**WORK INSTRUCTIONS:**
Reproduce exactly, and only, the lines below from the one containing "Ni 4.6 -1.195 9.384" through the one containing "Nd 0.012 0.004 14.999".

Saved data entries
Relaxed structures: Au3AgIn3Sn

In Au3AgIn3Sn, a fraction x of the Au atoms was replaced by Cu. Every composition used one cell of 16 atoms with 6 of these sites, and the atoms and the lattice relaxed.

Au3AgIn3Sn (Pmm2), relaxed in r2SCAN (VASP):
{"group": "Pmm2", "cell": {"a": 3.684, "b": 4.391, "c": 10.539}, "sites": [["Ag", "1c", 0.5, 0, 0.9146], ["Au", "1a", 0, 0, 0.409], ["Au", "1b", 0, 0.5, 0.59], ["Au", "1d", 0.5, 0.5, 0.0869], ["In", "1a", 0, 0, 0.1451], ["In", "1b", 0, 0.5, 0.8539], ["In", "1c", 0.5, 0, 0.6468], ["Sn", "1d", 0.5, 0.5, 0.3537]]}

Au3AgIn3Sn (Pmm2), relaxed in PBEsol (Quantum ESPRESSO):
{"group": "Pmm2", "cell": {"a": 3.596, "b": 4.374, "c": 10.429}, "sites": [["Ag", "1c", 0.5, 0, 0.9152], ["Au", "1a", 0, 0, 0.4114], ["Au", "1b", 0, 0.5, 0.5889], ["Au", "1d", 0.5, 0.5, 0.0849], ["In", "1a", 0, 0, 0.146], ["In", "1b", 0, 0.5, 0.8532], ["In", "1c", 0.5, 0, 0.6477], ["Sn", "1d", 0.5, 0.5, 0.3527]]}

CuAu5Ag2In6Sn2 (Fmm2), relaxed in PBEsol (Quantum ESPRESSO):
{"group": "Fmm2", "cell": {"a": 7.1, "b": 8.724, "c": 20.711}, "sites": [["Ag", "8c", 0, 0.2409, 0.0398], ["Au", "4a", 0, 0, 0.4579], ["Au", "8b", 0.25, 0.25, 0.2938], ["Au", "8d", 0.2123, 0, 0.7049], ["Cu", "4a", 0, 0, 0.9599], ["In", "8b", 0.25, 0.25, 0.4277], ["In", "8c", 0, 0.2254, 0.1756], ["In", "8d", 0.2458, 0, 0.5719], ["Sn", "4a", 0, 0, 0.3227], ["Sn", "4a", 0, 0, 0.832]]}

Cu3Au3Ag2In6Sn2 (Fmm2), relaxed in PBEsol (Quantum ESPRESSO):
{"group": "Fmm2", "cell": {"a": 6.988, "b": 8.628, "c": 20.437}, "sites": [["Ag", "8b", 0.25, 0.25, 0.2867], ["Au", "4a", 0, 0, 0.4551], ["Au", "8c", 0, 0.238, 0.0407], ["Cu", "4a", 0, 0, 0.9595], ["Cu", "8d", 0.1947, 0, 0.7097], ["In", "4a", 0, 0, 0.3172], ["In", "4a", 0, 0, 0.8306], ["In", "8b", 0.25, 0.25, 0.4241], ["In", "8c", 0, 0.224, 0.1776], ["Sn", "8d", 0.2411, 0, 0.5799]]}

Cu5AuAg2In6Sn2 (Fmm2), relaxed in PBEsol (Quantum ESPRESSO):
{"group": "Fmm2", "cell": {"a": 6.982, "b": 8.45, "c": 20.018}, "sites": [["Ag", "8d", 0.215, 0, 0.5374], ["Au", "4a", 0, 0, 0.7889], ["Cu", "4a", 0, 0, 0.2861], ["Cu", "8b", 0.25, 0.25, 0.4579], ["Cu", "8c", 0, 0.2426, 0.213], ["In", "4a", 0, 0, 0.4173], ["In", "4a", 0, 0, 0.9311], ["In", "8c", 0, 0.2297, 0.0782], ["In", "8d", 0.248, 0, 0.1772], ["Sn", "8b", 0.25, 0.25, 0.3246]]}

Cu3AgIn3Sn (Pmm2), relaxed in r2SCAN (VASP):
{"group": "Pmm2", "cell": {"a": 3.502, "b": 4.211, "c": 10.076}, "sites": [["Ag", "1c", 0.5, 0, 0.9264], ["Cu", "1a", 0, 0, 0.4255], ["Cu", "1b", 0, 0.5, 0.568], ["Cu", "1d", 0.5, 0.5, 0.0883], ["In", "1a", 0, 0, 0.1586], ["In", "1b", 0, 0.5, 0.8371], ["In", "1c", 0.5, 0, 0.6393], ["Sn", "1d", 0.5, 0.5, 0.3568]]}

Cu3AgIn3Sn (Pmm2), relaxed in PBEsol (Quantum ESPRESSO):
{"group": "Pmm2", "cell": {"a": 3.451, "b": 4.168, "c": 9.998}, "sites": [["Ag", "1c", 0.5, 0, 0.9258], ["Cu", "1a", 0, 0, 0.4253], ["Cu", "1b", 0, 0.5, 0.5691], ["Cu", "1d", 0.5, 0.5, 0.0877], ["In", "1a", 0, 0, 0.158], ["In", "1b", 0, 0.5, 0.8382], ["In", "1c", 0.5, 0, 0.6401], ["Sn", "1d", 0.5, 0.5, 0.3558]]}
==
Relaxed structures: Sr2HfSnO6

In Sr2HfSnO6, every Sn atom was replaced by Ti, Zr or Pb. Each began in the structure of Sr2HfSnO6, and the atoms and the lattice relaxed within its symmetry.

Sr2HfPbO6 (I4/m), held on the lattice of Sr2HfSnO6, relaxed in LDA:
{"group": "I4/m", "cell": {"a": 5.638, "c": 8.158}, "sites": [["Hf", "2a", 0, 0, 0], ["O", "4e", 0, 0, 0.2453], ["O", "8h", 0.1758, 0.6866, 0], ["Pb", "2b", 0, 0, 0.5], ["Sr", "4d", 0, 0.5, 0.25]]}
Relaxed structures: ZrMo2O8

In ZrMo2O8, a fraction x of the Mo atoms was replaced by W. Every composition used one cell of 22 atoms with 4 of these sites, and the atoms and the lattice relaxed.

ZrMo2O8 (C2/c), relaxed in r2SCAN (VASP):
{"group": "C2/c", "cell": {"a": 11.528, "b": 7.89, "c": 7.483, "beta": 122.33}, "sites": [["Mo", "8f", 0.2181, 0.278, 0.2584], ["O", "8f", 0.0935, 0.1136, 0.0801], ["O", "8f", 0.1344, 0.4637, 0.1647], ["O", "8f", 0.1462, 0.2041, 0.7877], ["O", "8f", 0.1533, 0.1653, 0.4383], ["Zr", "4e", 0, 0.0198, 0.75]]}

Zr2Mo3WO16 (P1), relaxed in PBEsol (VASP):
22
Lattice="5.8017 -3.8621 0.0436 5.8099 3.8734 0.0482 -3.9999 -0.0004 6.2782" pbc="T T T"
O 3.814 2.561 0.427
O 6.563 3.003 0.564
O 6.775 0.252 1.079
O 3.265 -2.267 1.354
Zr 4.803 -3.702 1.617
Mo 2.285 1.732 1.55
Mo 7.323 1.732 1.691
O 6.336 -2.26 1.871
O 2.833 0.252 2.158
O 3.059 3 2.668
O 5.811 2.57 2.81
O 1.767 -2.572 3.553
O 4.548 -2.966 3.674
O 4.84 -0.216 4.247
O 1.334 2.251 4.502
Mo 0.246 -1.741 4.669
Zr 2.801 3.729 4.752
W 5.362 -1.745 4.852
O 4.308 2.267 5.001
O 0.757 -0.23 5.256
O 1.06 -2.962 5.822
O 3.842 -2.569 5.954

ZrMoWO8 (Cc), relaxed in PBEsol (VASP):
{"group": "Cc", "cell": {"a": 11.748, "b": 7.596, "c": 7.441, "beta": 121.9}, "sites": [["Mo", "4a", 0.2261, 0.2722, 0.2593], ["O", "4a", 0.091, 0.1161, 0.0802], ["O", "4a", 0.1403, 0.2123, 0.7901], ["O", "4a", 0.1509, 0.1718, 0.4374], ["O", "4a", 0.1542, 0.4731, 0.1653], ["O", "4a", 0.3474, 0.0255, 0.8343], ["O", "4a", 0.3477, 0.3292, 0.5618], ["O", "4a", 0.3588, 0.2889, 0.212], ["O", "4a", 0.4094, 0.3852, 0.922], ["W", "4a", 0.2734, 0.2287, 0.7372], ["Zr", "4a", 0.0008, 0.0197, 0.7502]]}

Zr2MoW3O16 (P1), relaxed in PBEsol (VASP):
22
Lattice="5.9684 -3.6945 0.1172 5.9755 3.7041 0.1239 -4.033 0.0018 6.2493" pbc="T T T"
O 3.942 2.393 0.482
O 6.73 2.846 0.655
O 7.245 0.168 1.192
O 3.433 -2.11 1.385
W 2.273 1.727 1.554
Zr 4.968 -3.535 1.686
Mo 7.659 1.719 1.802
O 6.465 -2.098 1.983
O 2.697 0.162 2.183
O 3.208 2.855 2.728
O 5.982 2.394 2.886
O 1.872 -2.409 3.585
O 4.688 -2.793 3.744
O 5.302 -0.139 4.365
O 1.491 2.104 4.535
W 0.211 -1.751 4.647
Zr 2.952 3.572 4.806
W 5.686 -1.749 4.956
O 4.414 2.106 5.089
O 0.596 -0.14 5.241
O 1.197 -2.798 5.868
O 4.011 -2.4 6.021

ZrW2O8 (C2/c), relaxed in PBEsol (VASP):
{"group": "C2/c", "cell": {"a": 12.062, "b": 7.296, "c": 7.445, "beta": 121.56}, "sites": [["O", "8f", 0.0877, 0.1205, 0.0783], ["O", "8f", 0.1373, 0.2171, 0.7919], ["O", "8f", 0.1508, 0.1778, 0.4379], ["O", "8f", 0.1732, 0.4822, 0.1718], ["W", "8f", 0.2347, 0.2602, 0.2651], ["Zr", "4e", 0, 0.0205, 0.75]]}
...
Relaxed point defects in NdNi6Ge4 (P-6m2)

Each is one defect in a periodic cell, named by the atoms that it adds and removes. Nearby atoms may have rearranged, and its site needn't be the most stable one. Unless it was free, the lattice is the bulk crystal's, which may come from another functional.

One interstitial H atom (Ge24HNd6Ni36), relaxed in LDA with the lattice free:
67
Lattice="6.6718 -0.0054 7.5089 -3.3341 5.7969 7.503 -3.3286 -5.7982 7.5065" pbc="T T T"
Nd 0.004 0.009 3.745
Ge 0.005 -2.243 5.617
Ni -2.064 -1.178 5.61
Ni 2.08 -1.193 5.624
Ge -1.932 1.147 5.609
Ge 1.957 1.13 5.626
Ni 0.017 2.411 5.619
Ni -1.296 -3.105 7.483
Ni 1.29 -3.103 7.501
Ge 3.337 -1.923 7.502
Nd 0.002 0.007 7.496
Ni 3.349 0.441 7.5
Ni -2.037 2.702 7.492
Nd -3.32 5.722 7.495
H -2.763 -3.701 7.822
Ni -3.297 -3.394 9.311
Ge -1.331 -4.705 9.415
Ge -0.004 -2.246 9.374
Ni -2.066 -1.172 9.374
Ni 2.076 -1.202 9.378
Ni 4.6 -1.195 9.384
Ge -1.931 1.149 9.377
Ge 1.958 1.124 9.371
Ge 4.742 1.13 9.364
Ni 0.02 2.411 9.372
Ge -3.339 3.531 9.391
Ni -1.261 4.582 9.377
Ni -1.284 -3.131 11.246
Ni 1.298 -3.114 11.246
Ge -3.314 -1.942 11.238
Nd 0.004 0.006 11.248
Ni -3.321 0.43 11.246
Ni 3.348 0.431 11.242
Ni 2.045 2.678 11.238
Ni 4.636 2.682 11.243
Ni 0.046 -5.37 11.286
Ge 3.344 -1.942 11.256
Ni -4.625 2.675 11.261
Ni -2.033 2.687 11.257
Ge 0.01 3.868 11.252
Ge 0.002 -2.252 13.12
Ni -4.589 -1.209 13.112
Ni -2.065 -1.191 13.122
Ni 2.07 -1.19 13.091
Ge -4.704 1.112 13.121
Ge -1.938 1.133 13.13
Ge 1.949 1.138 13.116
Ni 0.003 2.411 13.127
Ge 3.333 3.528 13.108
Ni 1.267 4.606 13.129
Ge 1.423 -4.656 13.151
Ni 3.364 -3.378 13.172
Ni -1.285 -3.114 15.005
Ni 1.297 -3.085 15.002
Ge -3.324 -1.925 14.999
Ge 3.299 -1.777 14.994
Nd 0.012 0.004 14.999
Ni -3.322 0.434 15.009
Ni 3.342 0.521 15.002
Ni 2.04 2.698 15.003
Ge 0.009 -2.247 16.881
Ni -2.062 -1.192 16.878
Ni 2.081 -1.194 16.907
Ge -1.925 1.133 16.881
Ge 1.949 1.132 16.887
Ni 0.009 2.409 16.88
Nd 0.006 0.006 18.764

**RESPONSE TO THIS EXERCISE:**
Ni 4.6 -1.195 9.384
Ge -1.931 1.149 9.377
Ge 1.958 1.124 9.371
Ge 4.742 1.13 9.364
Ni 0.02 2.411 9.372
Ge -3.339 3.531 9.391
Ni -1.261 4.582 9.377
Ni -1.284 -3.131 11.246
Ni 1.298 -3.114 11.246
Ge -3.314 -1.942 11.238
Nd 0.004 0.006 11.248
Ni -3.321 0.43 11.246
Ni 3.348 0.431 11.242
Ni 2.045 2.678 11.238
Ni 4.636 2.682 11.243
Ni 0.046 -5.37 11.286
Ge 3.344 -1.942 11.256
Ni -4.625 2.675 11.261
Ni -2.033 2.687 11.257
Ge 0.01 3.868 11.252
Ge 0.002 -2.252 13.12
Ni -4.589 -1.209 13.112
Ni -2.065 -1.191 13.122
Ni 2.07 -1.19 13.091
Ge -4.704 1.112 13.121
Ge -1.938 1.133 13.13
Ge 1.949 1.138 13.116
Ni 0.003 2.411 13.127
Ge 3.333 3.528 13.108
Ni 1.267 4.606 13.129
Ge 1.423 -4.656 13.151
Ni 3.364 -3.378 13.172
Ni -1.285 -3.114 15.005
Ni 1.297 -3.085 15.002
Ge -3.324 -1.925 14.999
Ge 3.299 -1.777 14.994
Nd 0.012 0.004 14.999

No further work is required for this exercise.